Of course, these mountaintop moments do not happen all the time or even all that often. The next day, when the person you love is getting on your nerves or the job is getting you down or you have lost your confidence or God seems to be taking a day off, you scramble around frantically to get that awe-filled moment back. But of course you cannot. And that is deeply frustrating and you wonder if you were deluded.
The trick though, is to believe that you were not deluded; that that awesome moment was true and that you are in the right relationship, the right job, the right faith and that you are the person you felt you were for that moment. Then you shape your life accordingly to nurture the relationship, to give your best to the job, to build up your faith, to bolster your confidence, trusting that that mountaintop moment will come back. And it will; just never in the same place or in the same way or as we expect. We cannot “nail down” life any more than we have ever been able to “nail down God.” To believe in the signs of the holy is to believe that yes, they are there and that yes, we shall see them but that they are gifts from God and not that which we can create for ourselves.
And maybe this what celebrating the Sacraments of the church is about. When people come to receive Holy Communion, opening themselves to the true, living presence of God, they are placing themselves in the right place, at the right time and in the right frame of mind for a “mountaintop moment” to happen. It does not happen every time but it does happen. And sometimes the reaction is delayed- you take part in what seems to be a rather dreary, routine celebration but then later in the week something happens that gives you a whole new perspective on that Sacrament- “so that is why I was there! “ The celebration of this “official” sacrament enables you to recognise the many “unofficial” signs of the holy in the world around you.
The baptism of a child is generally a thrilling experience because it is a one-off celebration in the life of the family. But the ongoing nurture will have its ups and downs. There will be times when bringing Ava into a faith community is a joy and a delight for you all.
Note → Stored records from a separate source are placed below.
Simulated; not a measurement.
{"material": "amorphous Zn₄₉Mg₂₆Al₁₈Ga₇ oxide", "nominal_atomic_percent": {"Al": 8.47, "Ga": 3.29, "Mg": 12.24, "O": 52.94, "Zn": 23.06}, "how_its_cells_were_made": "The learned potential PET-MAD-S 1.6 cooled 6 melts of about 101 atoms (starting temperature 3000 to 3400 K) at 67 to 210 K/ps, with its pressure corrected to DFT's, to 45% of their starting temperature, and then to 300 K in a few ps. VASP, in r²SCAN+rVV10 without spin, then relaxed each glass's atoms and volume at 0 K. Springs kept the hot anions from pairing. So fast a quench leaves more disorder than a real glass has, and the composition may really crystallise or unmix.", "cell": "Number 4 of 6. One cell's values scatter about the glass's.", "atoms_in_the_cell": {"Al": 8, "Ga": 4, "Mg": 12, "O": 53, "Zn": 23}, "structure": {"method": "A learned potential's quench, last relaxed in r²SCAN+rVV10 by our DFT code.", "cubic_cell_side_angstrom": 10.534, "positions_angstrom": {"Al": [[3.35, 6.25, 1.32], [1.46, 4.52, 0.31], [9.27, 8.05, 3.64], [8.95, 4.38, 7.12], [7.02, 2.61, 0.84], [6.59, 5.31, 5.39], [4.31, 3.65, 10.3], [9.11, 4.96, 0.4]], "Ga": [[6.96, 0.57, 6.1], [8.42, 7.75, 9.99], [1.88, 1.73, 0.22], [7.88, 1.5, 3.55]], "Mg": [[6.93, 9.75, 1.92], [6.53, 8.64, 4.73], [1.14, 10.41, 2.98], [10.36, 8.98, 8.49], [6.66, 7.86, 7.5], [10.37, 2.7, 4.96], [4.15, 5.44, 7.73], [1.52, 3.42, 7.73], [3.97, 6.13, 4.43], [3.96, 8.84, 2.43], [6.48, 5.14, 9.4], [4.66, 10.37, 7.34]], "O": [[9.16, 2.87, 3.41], [8.53, 8.14, 8.18], [7.02, 6.93, 5.85], [7.74, 4.06, 8.32], [2.76, 8.11, 0.96], [10.21, 3.12, 6.98], [6.52, 0.2, 4.15], [0.7, 0.96, 4.54], [9.99, 8.62, 10.47], [1.09, 4.21, 4.48], [6.17, 9.46, 6.53], [5.88, 4.04, 0.57], [7.88, 6.09, 10.37], [4.8, 9.64, 9.19], [8.3, 0.61, 1.89], [8.03, 4.35, 5.62], [2.59, 2.18, 6.73], [7.63, 8.21, 2.96], [1.35, 3.33, 1.65], [2.9, 9.98, 3.61], [7.71, 0.83, 7.94], [1.49, 8.03, 8.56], [3.77, 5.1, 2.75], [6.59, 5.26, 3.59], [3.2, 5.03, 10.52], [3.8, 2.35, 4.08], [1.56, 6.0, 1.6], [5.51, 1.62, 6.73], [8.54, 1.28, 5.39], [0.07, 0.08, 7.49], [10.02, 5.82, 7.1], [5.0, 7.0, 1.17], [0.07, 5.32, 10.04], [8.64, 3.25, 0.52], [4.89, 7.81, 3.89], [6.46, 2.41, 2.55], [9.73, 6.51, 4.34], [1.44, 3.11, 9.63], [0.64, 0.83, 1.31], [6.34, 1.55, 10.14], [7.12, 8.94, 0.06], [5.51, 6.7, 8.57], [2.29, 6.92, 4.9], [2.22, 5.21, 7.48], [3.02, 10.02, 6.42], [5.07, 10.26, 1.73], [9.0, 8.9, 5.18], [4.89, 3.85, 8.66], [3.69, 2.21, 0.57], [4.89, 4.92, 5.85], [9.41, 5.43, 2.02], [2.36, 0.32, 9.59], [10.49, 8.84, 2.63]], "Zn": [[4.57, 0.55, 0.03], [9.39, 1.56, 7.65], [10.04, 10.41, 5.58], [4.91, 1.03, 3.18], [9.02, 7.19, 6.19], [1.95, 0.55, 7.7], [6.28, 6.88, 2.57], [0.9, 6.24, 8.52], [2.49, 3.56, 3.23], [1.17, 5.68, 5.83], [10.07, 2.52, 1.75], [2.7, 8.95, 9.69], [4.27, 2.96, 6.0], [8.57, 4.78, 3.63], [2.83, 8.67, 5.13], [7.01, 10.41, 9.4], [5.41, 4.06, 2.58], [0.8, 7.73, 1.14], [5.34, 7.95, 10.09], [0.51, 5.56, 3.16], [6.44, 2.56, 8.26], [9.69, 10.09, 1.16], [2.62, 0.98, 5.06]]}}, "density": {"method": "The volume that VASP's r²SCAN+rVV10 gave after the learned potential's quench.", "known_error": "It was 4% from the measured density (root mean square) in 45 oxide glasses and dense films.", "g_per_cm3": 4.46}, "thermal_conductivity": {"method": "Calculated by the harmonic theory of Allen and Feldman, in r²SCAN+rVV10 without spin, by our plane-wave PAW DFT code. That relaxed the cell's atoms again at its volume, to 0.003 eV/Å, and found its force constants by perturbation theory, at 500 eV and Γ. They were interpolated to 4×4×4 wavevectors, with the long-ranged forces of the Born charges. A mode's diffusivity sums its couplings to the others by the heat flux, and we gave that sum's delta function a Gaussian's standard deviation of 1.2 meV, which is four spacings of the lower half of the modes. The modes have Bose–Einstein statistics, and the structure is frozen at every temperature. Anharmonicity, the long free paths of sound waves, any electrons' heat and a film's interfaces are left out.", "known_error": "It usually reads low, and it failed its check on films. For about 55 bulk oxide glasses at room temperature, it gave a median 0.8 of the measured value, and 0.65 to 1.1 for eight in ten. About a quarter of those were measured as diffusivities, which we multiplied by our own heat capacities. For 19 oxide and nitride films the median was 0.8 too, but that range was 0.5 to 1.6, and it predicted the changes between one laboratory's films no better than assuming none. In–Zn and In–Ga–Zn oxides read 0.45 to 0.75, and no oxide of Hf or Zr could be checked. Other temperatures are nearly unchecked, and the cold values can be much lower still, as Si₃N₄'s was at 100 K.", "at_300_k_w_per_m_k": 0.936, "along_x_y_and_z_at_300_k_w_per_m_k": [1.01, 0.931, 0.87], "by_temperature_w_per_m_k": {"100 K": 0.484, "150 K": 0.665, "200 K": 0.79, "250 K": 0.876, "300 K": 0.936, "400 K": 1.01, "500 K": 1.05, "600 K": 1.07}}, "dielectric_response": {"method": "Perturbation theory in r²SCAN+rVV10 by our DFT code, on a shifted 2×2×2 mesh, with the ions' part from the harmonic modes at Γ. One soft mode can dominate that part in a cell.", "known_error": "These weren't themselves checked against measurements. In 356 oxide cells both constants were a median 2% above those of a method in VASP, whose static constant erred by about 25% against measured oxides. That one was 1.6 to 1.8 times too high for five of nine films with much La or Zr, and only 0.4 to 0.6 of the four highest measured constants, those of Nb₂O₅, SrTa₂O₆, LaLuO₃ and a bismuth borate.", "electronic_dielectric_constant": 3.45, "static_dielectric_constant": 20.8, "mean_born_charges_e": {"Al": 2.68, "Ga": 2.8, "Mg": 1.96, "O": -1.95, "Zn": 2.04}}, "notes_on_the_results": {"remarks": ["1 of the 6 melts showed Bragg peaks at first, and ended amorphous only when cooled again, faster."]}, "run_times": ["r²SCAN+rVV10 relaxation, perturbation theory with a field and Allen–Feldman sums in our DFT code (100 atoms): 516 s on 16 vCPUs (AMD EPYC)."]}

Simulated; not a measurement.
{"formula": "CaTi2O5", "space_group": "Pmmn", "property": "dielectric response", "method": {"name": "r²SCAN perturbation theory, at 0 K", "program": "dft", "known_error": "In our tests against measurements, in r²SCAN, electronic permittivities under 5, in transition metals' compounds, were typically 10% off (4 crystals), and static ones under 20 were 4% off (85, mostly measured at room temperature)."}, "notes": ["The indices and the reflectance, at normal incidence, hold well below the gap and above the vibrations, and the polarisability is by Clausius and Mossotti's relation. A single permittivity is a mean over directions, and the single index and the reflectance follow from the mean electronic permittivity. The principal indices are listed lowest first, and the birefringence is their spread.", "Tensors have x along a and y in the plane of a and b, and a Born tensor is that of the atom at its site's listed position, with a row for each direction of the field. An element's sites are numbered in the structure's order.", "The listed frequencies are harmonic, at Γ and transverse, with each degenerate set given once. Stability away from Γ wasn't calculated.", "The remaining notes are on the crystal's structure and ground state.", "In a wide-gap oxide of Ti, V, Nb, Ta, Mo or W, the gap in r²SCAN is typically 0 to 15% below the measured edge of absorption, by our tests."], "values": {"static_permittivity": 11.8, "electronic_permittivity": 3.98, "ionic_permittivity": 7.86, "refractive_index": 2.0, "principal_refractive_indices": [1.938, 2.014, 2.033], "birefringence": 0.095, "reflectance_below_the_gap": 0.11, "electronic_polarisability_Å3_per_formula_unit": 12.2, "static_permittivity_tensor": [[11.8, 0, 0], [0, 15.2, 0], [0, 0, 8.55]], "electronic_permittivity_tensor": [[4.05, 0, 0], [0, 4.13, 0], [0, 0, 3.76]], "born_charges_e": [{"site": "Ca", "mean": 2.56, "tensor": [[2.58, 0, 0], [0, 2.26, 0], [0, 0, 2.83]]}, {"site": "Ti", "mean": 4.24, "tensor": [[4.47, 0, 0], [0, 4.79, -0.07], [0, 0.03, 3.46]]}, {"site": "O1", "mean": -2.54, "tensor": [[-1.63, 0, 0], [0, -4.24, 0], [0, 0, -1.74]]}, {"site": "O2", "mean": -2.49, "tensor": [[-3.75, 0, 0], [0, -2.57, -0.35], [0, -0.14, -1.14]]}, {"site": "O3", "mean": -1.76, "tensor": [[-1.19, 0, 0], [0, -1.23, 0.51], [0, 0.39, -2.86]]}], "infrared_active_frequencies_cm-1": [126, 183, 200, 216, 233, 238, 253, 309, 342, 370, 386, 447, 518, 555, 640, 703, 829, 863], "permittivity_that_each_adds": [0.02, 0.72, 0.28, 0.71, 0.01, 0.31, 0.35, 0.03, 1.14, 0.01, 1.97, 0.48, 0.24, 1.14, 0.0, 0.11, 0.05, 0.29], "other_optical_frequencies_cm-1": [82, 116, 135, 140, 174, 183, 213, 227, 240, 251, 282, 289, 297, 324, 336, 346, 386, 435, 471, 516, 532, 547, 657, 661, 760, 882, 883], "highest_polar_longitudinal_frequency_cm-1": 969}, "structure": {"origin_choice": 2, "cell": {"a": 3.607, "b": 11.599, "c": 4.902}, "sites": [["Ca", "2a", 0.25, 0.25, 0.1376], ["Ti", "4e", 0.25, 0.5982, 0.394], ["O", "2b", 0.25, 0.75, 0.54], ["O", "4e", 0.25, 0.0757, 0.4676], ["O", "4e", 0.25, 0.6271, 0.0525]], "relaxed_in": "r²SCAN", "starting_structure": "a calculated one from the Materials Project"}, "ground_state": {"method": "r²SCAN", "program": "dft", "energy_above_hull_meV_per_atom": 24, "magnetic_order": "none"}, "notes_on_the_results": {"notes": ["Of the 7.86 that the ions add to the mean permittivity, 1.97 comes from the vibration at 386 cm⁻¹ (kinetic energy 60% O and 39% Ti), 1.14 from that at 342 cm⁻¹ (80% O and 17% Ti) and 1.14 from that at 555 cm⁻¹ (81% O and 19% Ti). The lowest vibration that adds 0.1 or more is at 183 cm⁻¹ (68% Ca, 19% O and 14% Ti), and adds 0.72. The polar vibrations' mean frequency, weighted by what each adds and taken over inverse squares, is 303 cm⁻¹.", "The lowest optical vibration's kinetic energy is 38% Ti, 34% O and 28% Ca, and the highest one's 77% O and 23% Ti.", "The structure's symmetry forbids piezoelectricity.", "The remaining notes are on the crystal's structure and ground state.", "The crystal lies 24 meV per atom above another structure of this formula, one built by analogy with a form of CaGe₂O₅, in space group Pbam."]}, "run_times": {"this_property": ["r²SCAN DFPT Γ-point phonons, permittivity and Born charges with their ground state (16 atoms, 48 k-points, further k-points of its own for the field's response): 61 s on 4 vCPUs (Intel Xeon 6975P-C)."]}}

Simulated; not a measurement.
{"formula": "Na3P3O6N3H3·H2O", "space_group": "C2", "property": "relaxed structure and formation energy", "method": {"name": "r²SCAN", "program": "dft", "known_error": "On oxides and halides in our tests, it missed measured formation enthalpies by 0.07 eV per atom and volumes by 1% on average. Its competing phases and elements may have used any of our builds. Put on one zero, their energies agreed within 0.13 meV per atom in nine of ten, but about one magnetic run in fifty ended in another state."}, "notes": ["The hull is built from a list of measured and predicted phases of these elements, in the same method. Most of those were relaxed by a learned potential and then loosely by DFT, which in a few left the potential's cell as it was.", "The formation energy leaves out zero-point energy, which matters with so much hydrogen, and in our tests those of compounds rich in N–H bonds lay 0.06 to 0.19 eV per atom below their measured enthalpies.", "A label such as Na1 counts that element's sites, in the structure's order.", "Our list of phases has no other structure of this formula, so none was compared.", "The gap in r²SCAN is typically 20 to 30% too narrow, by our tests."], "values": {"formation_energy_eV_per_atom": -1.566, "energy_above_hull_meV_per_atom": 27, "cohesive_energy_eV_per_atom": 4.39, "band_gap_eV": 5.51, "gap_is_direct": false, "least_direct_gap_eV": 5.62, "density_g_per_cm3": 2.4, "volume_Å3_per_atom": 10.55, "magnetic_order": "none", "dimensions_of_bonding": 3, "is_polar": true, "nearest_neighbours_Å": {"O–H": 0.98, "N–H": 1.02, "P–O": 1.5, "Na–O": 2.27}, "neighbours": {"Na1": "6 O (2 at 2.36, 2 at 2.39 and 2 at 2.70 Å) [NaO₆ octahedron, uneven bonds, angles 77 to 109°]", "Na2": "6 O (2 at 2.38, 2 at 2.48 and 2 at 2.61 Å) [NaO₆ octahedron, angles 74 to 109°]", "Na3": "6 O at 2.27 to 2.60 Å [NaO₆ octahedron, uneven bonds, angles 80 to 106°]", "Na4": "6 O at 2.38 to 2.97 Å [1 more O at 3.41 Å]", "P1, P2 and P3": "2 O at 1.50 to 1.52 Å (119 to 120° apart) and 2 N at 1.68 to 1.69 Å", "O1": "2 H at 0.98 Å (105° apart) and 4 Na (2 at 2.41 and 2 at 2.97 Å, the nearest two 86° apart)", "O2": "2 H at 0.99 Å (106° apart) and 4 Na (2 at 2.60 and 2 at 2.68 Å)", "O3 and O7": "1 P at 1.50 to 1.52 Å and 2 Na at 2.27 to 2.61 Å", "O4": "1 P at 1.51 Å and 1 Na at 2.39 Å", "O5 and O6": "1 P at 1.50 to 1.51 Å and 3 Na at 2.32 to 2.48 Å", "O8": "1 P at 1.50 Å and 3 Na (1 at 2.37, 1 at 2.38 and 1 at 2.70 Å)", "N1, N2 and N3": "1 H at 1.02 to 1.03 Å and 2 P at 1.68 to 1.69 Å (P–N–P 124 to 125°)", "H1": "1 O at 0.99 Å, facing 1 O at 1.70 Å (O–H···O 178°)", "H2": "1 O at 0.98 Å, facing 1 O at 1.75 Å (O–H···O 165°)", "H3 and H4": "1 N at 1.02 to 1.03 Å, facing 1 O at 1.92 to 1.99 Å (N–H···O 168 to 170°)", "H5": "1 N at 1.02 Å, facing 1 O at 2.02 Å (N–H···O 174°)"}, "shortest_distances_of_other_pairs_Å": {"Na–N": 3.14, "Na–Na": 3.14, "Na–P": 3.31}, "lowest_mixture_of_other_formulas": [{"formula": "NaPO3NH3", "space_group": "P6_3", "share_of_atoms": 0.6, "formation_energy_eV_per_atom": -1.535, "structure_is_from": "the Materials Project"}, {"formula": "Na4P2O7", "space_group": "P2_12_12_1", "share_of_atoms": 0.248, "formation_energy_eV_per_atom": -2.422, "structure_is_from": "the Materials Project"}, {"formula": "PN2H", "space_group": "P2_12_12_1", "share_of_atoms": 0.152, "formation_energy_eV_per_atom": -0.476, "structure_is_from": "the Materials Project"}], "energy_above_that_mixture_meV_per_atom": 27}, "structure": {"cell": {"a": 9.814, "b": 12.214, "c": 7.627, "beta": 104.12}, "sites": [["Na", "2a", 0, 0, 0], ["Na", "2a", 0, 0.3001, 0], ["Na", "4c", 0.12, 0.1569, 0.3839], ["Na", "4c", 0.2244, 0.4468, 0.4306], ["P", "4c", 0.1386, 0.5338, 0.8076], ["P", "4c", 0.1451, 0.7758, 0.8291], ["P", "4c", 0.2293, 0.1463, 0.8431], ["O", "2b", 0, 0.3017, 0.5], ["O", "2b", 0, 0.9911, 0.5], ["O", "4c", 0.0186, 0.4523, 0.7657], ["O", "4c", 0.032, 0.8619, 0.792], ["O", "4c", 0.0787, 0.1488, 0.8541], ["O", "4c", 0.224, 0.2937, 0.2368], ["O", "4c", 0.2355, 0.6353, 0.3368], ["O", "4c", 0.2363, 0.0143, 0.2687], ["N", "4c", 0.0708, 0.6575, 0.7418], ["N", "4c", 0.192, 0.7593, 0.0551], ["N", "4c", 0.1916, 0.5385, 0.0345], ["H", "4c", 0.0101, 0.9427, 0.6059], ["H", "4c", 0.0226, 0.3506, 0.6052], ["H", "4c", 0.0368, 0.6585, 0.2972], ["H", "4c", 0.1246, 0.7958, 0.1207], ["H", "4c", 0.1168, 0.507, 0.0929]], "relaxed_in": "r²SCAN", "before_relaxation": {"source": "a measured one from the Crystallography Open Database", "space_group": "C2", "cell": {"a": 9.88, "b": 12.212, "c": 7.646, "beta": 104.39}, "sites": [["Na", "2a", 0, 0, 0], ["Na", "2a", 0, 0.3023, 0], ["Na", "4c", 0.1207, 0.1568, 0.3844], ["Na", "4c", 0.221, 0.4471, 0.428], ["P", "4c", 0.139, 0.5347, 0.8068], ["P", "4c", 0.1451, 0.776, 0.8285], ["P", "4c", 0.2289, 0.1469, 0.8451], ["O", "2b", 0, 0.2998, 0.5], ["O", "2b", 0, 0.9916, 0.5], ["O", "4c", 0.0215, 0.4517, 0.7658], ["O", "4c", 0.0343, 0.8619, 0.792], ["O", "4c", 0.0792, 0.1492, 0.8546], ["O", "4c", 0.2255, 0.2937, 0.2368], ["O", "4c", 0.2368, 0.635, 0.333], ["O", "4c", 0.2377, 0.0152, 0.2697], ["N", "4c", 0.071, 0.6582, 0.7427], ["N", "4c", 0.192, 0.7584, 0.0529], ["N", "4c", 0.1928, 0.5405, 0.03], ["H", "4c", 0.0152, 0.9539, 0.6015], ["H", "4c", 0.019, 0.3462, 0.6015], ["H", "4c", 0.0222, 0.6554, 0.301], ["H", "4c", 0.1484, 0.7915, 0.1222], ["H", "4c", 0.1512, 0.5251, 0.0826]]}}, "measured": ["The calculation began from the structure of COD 2006093 (Stock and Schnick, Acta Crystallographica C, 1997, doi:10.1107/S010827019601520X)."], "notes_on_the_results": {"notes": ["DFT reaches this structure both by itself and after a learned potential has taken the relaxation's first steps. No distortion of lower symmetry was looked for, except any that an order of spins or orbitals brings, so the crystal may be unstable against one.", "Through its 6 O, each Na shares a face with 0 to 1 Na, edges with 2 to 5 Na, and corners with 0 to 5 Na (Na–O–Na 107 to 162°) and 4 to 6 P. Through their 2 O and 2 N, P1 and P3 each share corners with 5 Na and 2 P (P–N–P 124 to 125°). Through its 2 O and 2 N, P2 shares corners with 4 Na and 2 P (P–N–P 124°).", "The formation energy is relative to bcc Na, black P (measured enthalpies usually start from red P or else from white P, which lies higher), O₂ molecules, N₂ molecules and H₂ molecules.", "The relaxed crystal is itself among the listed phases, one from the Materials Project, and the Materials Project or the COD lists a sample in its space group.", "No moments survive from a start with parallel spins.", "The band gap is indirect, from the zone-boundary point k = (0, 0, 0.5) to Γ. The least direct gap lies at Γ. Here k is in the reciprocal axes of the conventional cell."]}, "run_times": {"relaxation_and_ground_state": ["The learned potential PET-MAD, first guess at the structure, which DFT may not use (42 atoms): 21 s on 4 vCPUs (AMD EPYC).", "r²SCAN single point, 3 runs (42 atoms): from 17 s (3×3×3 k-mesh, spin-polarised) to 22 s (96 k-points) on 16 vCPUs (AMD EPYC), summing to 56 s.", "r²SCAN relaxation, 2 runs (42 atoms): 17 s (3×3×3 k-mesh, 5 steps) and 17 s (18 k-points, 8 steps) on 16 vCPUs (AMD EPYC).", "r²SCAN single point with band energies, 2 runs (42 atoms, 3×3×3 k-mesh): 18 s (bands at 27 k-points) and 42 s (bands at 81 k-points) on 16 vCPUs (AMD EPYC).", "Together these used 41 vCPU-minutes."]}}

And there will be times when it is a chore you could do without and when she, sensing that your hearts are not in it, says “I don’t want to go.” There will be times when Ava is wonderfully aware that her small hand is held in God’s great hand and there will be times when she thinks that the majority of her schoolfriends who have not been nurtured in faith have actually got the better deal. She is likely along the way to encounter faith communities who encourage her to explore her beliefs for herself and faith communities who instruct her to stop thinking at all.
The challenge and the responsibility for Emma and Andy is to try to ensure that Ava is as much as possible in the right places at the right times, with the right people and in the right frame of mind to be open to the signs of the holy, to the reality of God, however this presents itself.
The challenge and the responsibility for this church and for all faith communities is to create the right space in which children can explore their baptism and the faith in which they were baptised. We need to offer the routine of worship and learning and friendship, for children and adults alike need the discipline of routine in order to grow. But we also need to offer the opportunity for Ava and all our children to turn subversive, to challenge us, to ask “why?” The church of the past lost many children as they grew up because they were not permitted to ask “why?” And the church has become spiritually poorer for not being open to those who challenge and who might actually have enabled us to see the signs of the holy so much more clearly.
“Earth is crammed with heaven, and every common bush afire with God.
But only he who sees takes off his shoes. The rest sit round and pluck blackberries.”
May God bless Ava and each one of us with the grace to see the Signs of the Holy and to live our lives in the light of heaven.